CBC contacted the Vancouver School Board for an interview but was told no one was available to comment.

'They simply will not go'

Donna Brack, the instructor in charge of the Gathering Place, said she's worried that many of her students won't be able to access South Hill Centre, located at Fraser and East 43rd Avenue.

She said that when she asked her students how many of them had a bus pass, not a single person raised their hand, citing the cost of public transportation.

"When you're living in poverty, not only are you looking for showers and free laundry, you're also chasing down food banks and access to cheap food," she said. 

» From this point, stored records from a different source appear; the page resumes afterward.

rSCAN predicts that defect chalcopyrite CdIn2Se4 [I-4] (remark: doubtful: it includes the strain energy of another functional's geometry) has a formation energy of -0.73 eV atom⁻¹. LDA gives Au₃Sc [P6₃/mmc] (remark: doubtful: it includes the strain energy of another functional's geometry) a formation energy of -0.62 eV atom⁻¹. PBE predicts that In₂CS [R3m] has a formation energy of 0.23 eV atom⁻¹. RPBE predicts that Mg2TiGeO6 [R3] (remark: doubtful: it includes the strain energy of another functional's geometry) has a formation energy of -2.30 eV atom⁻¹. MACE-MPA-0 (machine-learned potential) predicts that Sn₃GeO₄ [P2₁] (remark: doubtful: it includes the strain energy of another functional's geometry) has a formation energy of -1.29 eV atom⁻¹. PET-MAD-S 1.6+D3(BJ) (machine-learned potential) predicts that ZrHfI₈ [P2] has a formation energy of -1.35 eV atom⁻¹. PBEsol predicts that MgZn3S3Se [Amm2] (remark: doubtful: it includes the strain energy of another functional's geometry) has a formation energy of -0.91 eV atom⁻¹. PBE+D3(BJ) gives GaIn₃Se₂S₂ [P3m1] a formation energy of -0.56 eV atom⁻¹. r²SCAN+D3(BJ) predicts that a two-dimensional (2D) nanosheet of monoclinic GaTe (1 layer) has a formation energy of -0.35 eV atom⁻¹. r²SCAN+rVV10 predicts that GeSb₂Se₂Te₂ [R3m] (remark: doubtful: it includes the strain energy of another functional's geometry) has a formation energy of -0.15 eV atom⁻¹. LAK gives CdSbS₂Cl [Pnma] (remark: doubtful: it includes the strain energy of another functional's geometry) a formation energy of -0.82 eV atom⁻¹. MACE-MPA-0 (machine-learned potential) gives NiPd₂RuSi₈ [Cm] a formation energy of -0.28 eV atom⁻¹. rev-vdW-DF2 gives TiHf₂CN₂ [P3m1] (remark: doubtful: it includes the strain energy of another functional's geometry) a formation energy of -1.72 eV atom⁻¹. PBE predicts that Ga₈HfNa [C2/m] (remark: doubtful: it includes the strain energy of another functional's geometry) has a formation energy of -0.08 eV atom⁻¹. SevenNet-l3i5 (machine-learned potential) predicts that Sc4O3S3 [R32] has a formation energy of -2.52 eV atom⁻¹. LDA predicts that AlGaSb₂ [R3m] has a formation energy of -0.13 eV atom⁻¹. PBE+D3(BJ) gives Zn₅CdS₄TeSe [Cm] (remark: doubtful: it includes the strain energy of another functional's geometry) a formation energy of -0.69 eV atom⁻¹. r²SCAN+rVV10 predicts that W₆C₅ [C2/m] (remark: doubtful: it includes the strain energy of another functional's geometry) has a formation energy of 0.11 eV atom⁻¹. LDA predicts that TaYO₄ [P2₁] (remark: doubtful: it includes the strain energy of another functional's geometry) has a formation energy of -3.60 eV atom⁻¹. Measurements on TaYO4 (M' monoclinic, P2/c) find a formation enthalpy of -2067 kJ/mol (powder, 298 K, oxide melt solution calorimetry with literature oxide enthalpies). SevenNet-l3i5+D3(BJ) (machine-learned potential) gives SnPb₃O₄ [Pm] a formation energy of -1.21 eV atom⁻¹. PBE gives NbTaLi₈K₂O₁₀ [P1] (remark: doubtful: it includes the strain energy of another functional's geometry) a formation energy of -2.23 eV atom⁻¹. LDA gives ScInSi2O7 [C2] a formation energy of -3.00 eV atom⁻¹. PBEsol gives CdGeZn2Sn2O8 [C2/m] a formation energy of -1.40 eV atom⁻¹. SevenNet-l3i5 (machine-learned potential) predicts that SbI₃ClF₇ [P1] (remark: doubtful: it includes the strain energy of another functional's geometry) has a formation energy of -1.50 eV atom⁻¹.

First-principles data

compound, symmetry, system, method, remark, result
orthorhombic GeHgSe, #31, ε_biax = +3.6% in the (001) plane, r2SCAN meta-GGA, doubtful: it relaxed to a cell whose proportions differ from the given one's by over 8%, volume 29 A^3/atom
orthorhombic As3Mg2PSn2, #38, -, HSE06 hybrid DFT, doubtful: it includes the strain energy of another functional's geometry, relative energy E_rel (reference: C2 ordering) 74.55 meV per atom
tetragonal BaCaNi2Si2, #99, -, DFT-LDA, doubtful: it includes the strain energy of another functional's geometry, E_f -0.5 eV atom⁻¹
VRh, Pmma, on the lattice of TaRh, r2SCAN meta-GGA, -, density of states within about 0.4 eV of the Fermi energy 1.304 states/eV per atom; Voigt–Reuss–Hill shear modulus 27.69 GPa; E_VRH 76.74 GPa; Poisson's ratio νH in the Hill approximation 0.386; polycrystalline longitudinal sound velocity 4.266 km/s; polycrystalline transverse sound velocity 1.841 km/s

"A very high percentage of my students will no longer have access to education. They simply will not go."

Brach said that unlike South Hill Centre, the Gathering Place is located in a full service community centre, meaning students can do their laundry, take free showers, access a city library and volunteer in exchange for cheap meals.

"In a one-stop shop, you can actually get a lot of needs met that build your confidence," she said. "It's that combination of opportunities at that centre that doesn't exist anywhere else."

Operating at a loss

According to the preliminary budget document, the centres are being consolidated because they are operating at 55 per cent capacity.

The document said the program operated at a loss in the 2015-2016 school year, and the same is projected for the 2016-2017 year.

Williams said that enrolment dropped by 20 per cent in 2015 and another 20 per cent in 2016, after the government ended adult education subsidies for all students who had completed high school.

That meant certain course upgrades and English classes that were previously offered for free now cost $550.

In 2012, there were six adult education centres in Vancouver. Since then the Downtown Eastside Learning Centre, the Hastings Learning Centre and a West End centre housed at Lord Roberts Elementary have closed.

Williams said she plans on attending the public consultations scheduled to take place before the budget decision April 24.

"We intend to take students down to the school board to make these stories more personal," she said.